Neighborhood advocates are up in arms over Mayor Vincent Gray's proposal to change the agreement for the Community Benefits Fund, which was created when the Nationals baseball stadium was built.

City leaders at the time said tax dollars collected from businesses around the ball park would be dedicated to community projects.

Gray's proposed budget for 2012 would make the Community Benefits Fund "subject to the inclusion of its fiscal effect in an approved budget and financial plan." Translation: it will get easier to divert money away from the fund because the mayor and the council would have to decide where the fund's revenues should go each year -- instead of it being a given that the money will be set aside to benefit the ballpark neighborhood.

Outside the Navy Yard Metro station near the stadium, organizers with the group Washington Interfaith Network have been trying to raise awareness about the fund.

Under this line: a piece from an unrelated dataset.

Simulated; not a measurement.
{"formula": "Eu2IrGa3", "space_group": "P6_3/mmc", "property": "magnetic moments under pressure", "method": {"name": "r²SCAN, from cells of slightly less and more volume with the shape and atoms relaxed, at 0 K", "program": "dft", "known_error": "In our tests of r²SCAN on three strongly magnetic metals, the net moment's fall with pressure was within 12% of the measured one in two of them, but three times too small in YFe₂, and in 29 crystals whose d ln m/d ln V was 1 or more, another meta-GGA found no magnetic order in half, and typically differed by a factor of two in the rest."}, "notes": ["The values leave out spin–orbit coupling.", "The remaining notes are on the crystal's structure and ground state.", "r²SCAN puts Eu's filled 4f levels too high, which narrows the gap of a compound of divalent Eu or closes it, and its volume can be 5% too small.", "r²SCAN can choose the wrong magnetic order in a metal."], "caution": "The crystal's structure or ground state is in some doubt; see the notes after the results.", "values": {"log_moment_slope_with_log_volume": 0.06, "hydrostatic_bulk_modulus_GPa": 77.1}, "structure": {"cell": {"a": 5.634, "c": 8.651}, "sites": [["Eu", "4f", "1/3", "2/3", 0.0526], ["Ir", "2a", 0, 0, 0], ["Ga", "6h", 0.8406, 0.6812, 0.25]], "relaxed_in": "r²SCAN", "starting_structure": "a measured one from the Crystallography Open Database"}, "ground_state": {"method": "r²SCAN", "program": "dft", "energy_above_hull_meV_per_atom": 0, "magnetic_order": "antiferromagnetic", "kind_of_order_is_decided_in_this_method": false}, "notes_on_the_results": {"notes": ["With 2% less and more volume (steps of 0.02 in ln V), and the shape and atoms relaxed, in the same magnetic order, the pressure changes by +1.63 and −1.45 GPa, which is a bulk modulus of 77.1 GPa. Each 1% of volume changes a by 0.42% and c by 0.16%.", "The integral of the spin density's size, which is 2.37 μB per atom, changes by −0.13% when squeezed and by +0.13% when stretched, so d ln m/d ln V is 0.06.", "The remaining notes are on the crystal's structure and ground state.", "The magnetic order is undecided, since the lowest states are too close to rank with confidence.", "Spin–orbit coupling takes the ground state's density of states at the Fermi level from 0.81 to 0.99 per eV per atom. So large a change may come from a sharp peak, and is then unreliable."]}, "run_times": {"this_property": ["r²SCAN relaxation in a fixed cell, 6 runs (24 atoms, 200 k-points, spin-polarised): from 76 s (1 step) to 2.6 min (4 steps) on 16 vCPUs (Intel Xeon), summing to 12 min."]}}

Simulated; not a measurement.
{"formula": "Ac3Al2RhO9", "space_group": "P-3m1", "property": "vacancy", "of": {"defect": "O vacancy", "site": ["O", "6i", 0.1723, 0.8277, 0.1756], "charge": 0}, "method": {"name": "r²SCAN supercell, relaxed in a fixed cell", "program": "dft", "known_error": "In 25 pure metals the vacancy's energy was 0.3 eV from the measured one on average and up to 1.1 eV off, and O's in twelve oxides 0.8 eV and up to 1.9; no alloy or metallic compound was checked, and of magnetic compounds only two oxides, whose O vacancies were 0.3 and 0.9 eV too high."}, "notes": ["It is in a supercell of 120 atoms that repeats every 11.0 Å.", "In the compound the chemical potential of O is at most its element's, and wherever it is lower, the vacancy costs less by as much.", "Only the neutral defect was calculated, though in a crystal with a gap a charged one may cost less.", "An element's sites are numbered in the order in which the structure lists them.", "The values leave out spin–orbit coupling.", "The remaining notes are on the crystal's structure and ground state.", "In our tests on compounds of Rh, Ir, Pd, Pt or Au with oxygen or a halogen, the gap in r²SCAN was typically 30 to 50% narrower than HSE06's, which may itself be too wide."], "values": {"formation_energy_with_its_atom_put_in_its_element_eV": 4.17, "the_same_with_no_atom_moved_eV": 5.17, "element_as": "O₂ molecules", "change_of_net_moment_muB": 0.0}, "structure": {"cell": {"a": 5.517, "c": 6.782}, "sites": [["Al", "2d", "1/3", "2/3", 0.3425], ["Rh", "1a", 0, 0, 0], ["Ac", "1b", 0, 0, 0.5], ["Ac", "2d", "1/3", "2/3", 0.8371], ["O", "3f", 0.5, 0, 0.5], ["O", "6i", 0.1723, 0.8277, 0.1756]], "relaxed_in": "r²SCAN", "starting_structure": "a calculated one from the Alexandria database"}, "ground_state": {"method": "r²SCAN", "program": "dft", "energy_above_hull_meV_per_atom": 3, "magnetic_order": "none"}, "notes_on_the_results": {"notes": ["Of the sites that DFT relaxed, the cheapest is O2.", "Relaxing moves the nearest atoms: 1 Al by 0.12 Å outwards; 1 Rh by 0.29 Å inwards.", "The crystal's gap in r²SCAN is 2.17 eV, and the vacancy leaves 2.0 electrons in it, about 0.3 eV above the valence band. Further filled levels lie up to about 0.3 eV above the valence band.", "A learned potential (PET-OMat) gave DFT its first guess. It finds the crystal itself ready to distort, which may be its own error, so it didn't look for other minima, and one may be lower. A further site was relaxed only with that potential, which puts O1 higher, though it can misrank them."]}, "run_times": {"this_property": ["The learned potential PET-OMat, relaxations of a supercell with a vacancy (119 atoms, 2 defect positions): 64 s on 16 vCPUs (Intel Xeon).", "r²SCAN relaxation in a fixed cell, 2 runs (9 k-points): 19 min (119 atoms, 7 steps) and 19 min (120 atoms, 4 steps) on 16 vCPUs (Intel Xeon).", "r²SCAN single point, 4 runs (119 atoms): from 4.9 min (9 k-points, spin-polarised) to 6.2 min (9 k-points) on 16 vCPUs, summing to 23 min.", "r²SCAN single point, 2 runs (15 atoms): 16 s (72 k-points) and 21 s (144 k-points) on 4 vCPUs (Intel Xeon).", "Together these used 17 vCPU-hours.", "Its runs, timed or not, include those on the perfect crystal, but not any shared ones behind its element's energy."]}}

In 2004, estimates predicted that the Community Benefits Fund could mean $500 million in funding for the neighborhood. Organizers, who have been talking to people and handing out fliers outside the stadium during games, say city politicians are now reneging on the deal.

John Moore, now with St. John’s Church Lafayette Square, was one of the citizens that helped put the Community Benefits Fund deal together back in 2004.

"There have been no community concrete projects done with the Community Benefits Fund to date," he says. "Because of the economy, the money has been diverted into other uses in the city."

It's true -- Gray is not the first mayor to dip into the fund. Mayor Adrian Fenty took money from the fund to help balance the budget starting in 2009, according to the [Washington Post]http://www.washingtonpost.com/blogs/mike-debonis/post/gray-budget-would-renege-on-ballpark-promises-advocates-say/2011/05/09/AFL4qKZG_blog.html).

People in the neighborhood aren't convinced that they'll ever see that money come back to them, especially if the mayor's budget gives the D.C. government carte blanche to spend the money as it sees fit.

"Our fear is when the economy gets better, this same money -- if they get rid of Community Benefits Fund -- will no longer be available to do what the politicians said htey were going to do when it was set up," Moore says.

That means the money promised for library construction, school funding, and other programs that were part of the Community Benefits Fund agreement will have to come from somewhere else.

It's unclear at this point whether the D.C. Council will go for Gray's proposal, but a few of them told the Washington Post last week that the move makes them uncomfortable.